_What to work on:_ Starting at the line that contains "Ge1 0.674 0 0.1532", transcribe every remaining line of the entries exactly, including the last one.
·····
Ti4GeCSn2 (Pm)

This crystal was built from Si2GeSn (Pm; itself made from Sn by substitution) by replacing 50% of the Ge by C in an ordered pattern, then replacing Si by Ti.

The DFT code relaxed the cell in PBEsol, with the DFT code's soft PAW datasets, plane waves to 420 eV, Gaussian smearing of 0.1 eV. A copy was also relaxed with the machine-learned potential PET-OMat-S.

Computing times, on virtual CPUs of a shared Intel Xeon (Granite Rapids) server
Method | k-points | One run
PBEsol | 6×9×6 | 3.1 min on 1 CPU
PET-OMat-S | n/a | under 1 s on 1 CPU
One run is the wall time to compute the 8-atom cell from scratch, at fixed geometry with those k-points, plus any analysis of its bands, orbitals and charges, which differs between methods.

An atom moved by 2.5 Å as the cell relaxed, so its bonds may not be those that it was built with. The cell's proportions changed by 46% as it relaxed. The density of states is a broadened average over interpolated bands, and can be 20% or more from the value at the Fermi level itself. The formation energy's elemental references include diamond-cubic C.

data_Ti4GeCSn2
_symmetry_space_group_name_H-M 'Pm'
_symmetry_Int_Tables_number 6
_cell_length_a 7.215
_cell_length_b 3.088
_cell_length_c 7.423
_cell_angle_alpha 90
_cell_angle_beta 118.12
_cell_angle_gamma 90
loop_
_atom_site_label
_atom_site_fract_x
_atom_site_fract_y
_atom_site_fract_z
Ti1 0.7734 0 0.5485
Ti2 0.9941 0.5 0.4027
Ti3 0.7254 0.5 0.8833
Ti4 0.4423 0.5 0.2576
C1 0.8899 0 0.8548
Ge1 0.674 0 0.1532
Sn1 0.3727 0 0.5538
Sn2 0.1282 0.5 0.8461

Property | PBEsol | PET-OMat-S
Formation energy (eV/atom) | −0.106 | −0.067
Volume per atom (Å³) | 18.24 | 19.28
Bulk modulus (GPa) | n/a | 8
Density of states at E_F (states/eV per atom) | 0.70 | n/a
Highest phonon at Γ (cm⁻¹) | 606 | 564

It has no band gap in PBEsol, and the states at the Fermi level are mainly Ti d.

At 0 K, PBEsol finds no imaginary vibration at the zone centre.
·····
_Expected answer:_
Ge1 0.674 0 0.1532
Sn1 0.3727 0 0.5538
Sn2 0.1282 0.5 0.8461

Property | PBEsol | PET-OMat-S
Formation energy (eV/atom) | −0.106 | −0.067
Volume per atom (Å³) | 18.24 | 19.28
Bulk modulus (GPa) | n/a | 8
Density of states at E_F (states/eV per atom) | 0.70 | n/a
Highest phonon at Γ (cm⁻¹) | 606 | 564

It has no band gap in PBEsol, and the states at the Fermi level are mainly Ti d.

At 0 K, PBEsol finds no imaginary vibration at the zone centre.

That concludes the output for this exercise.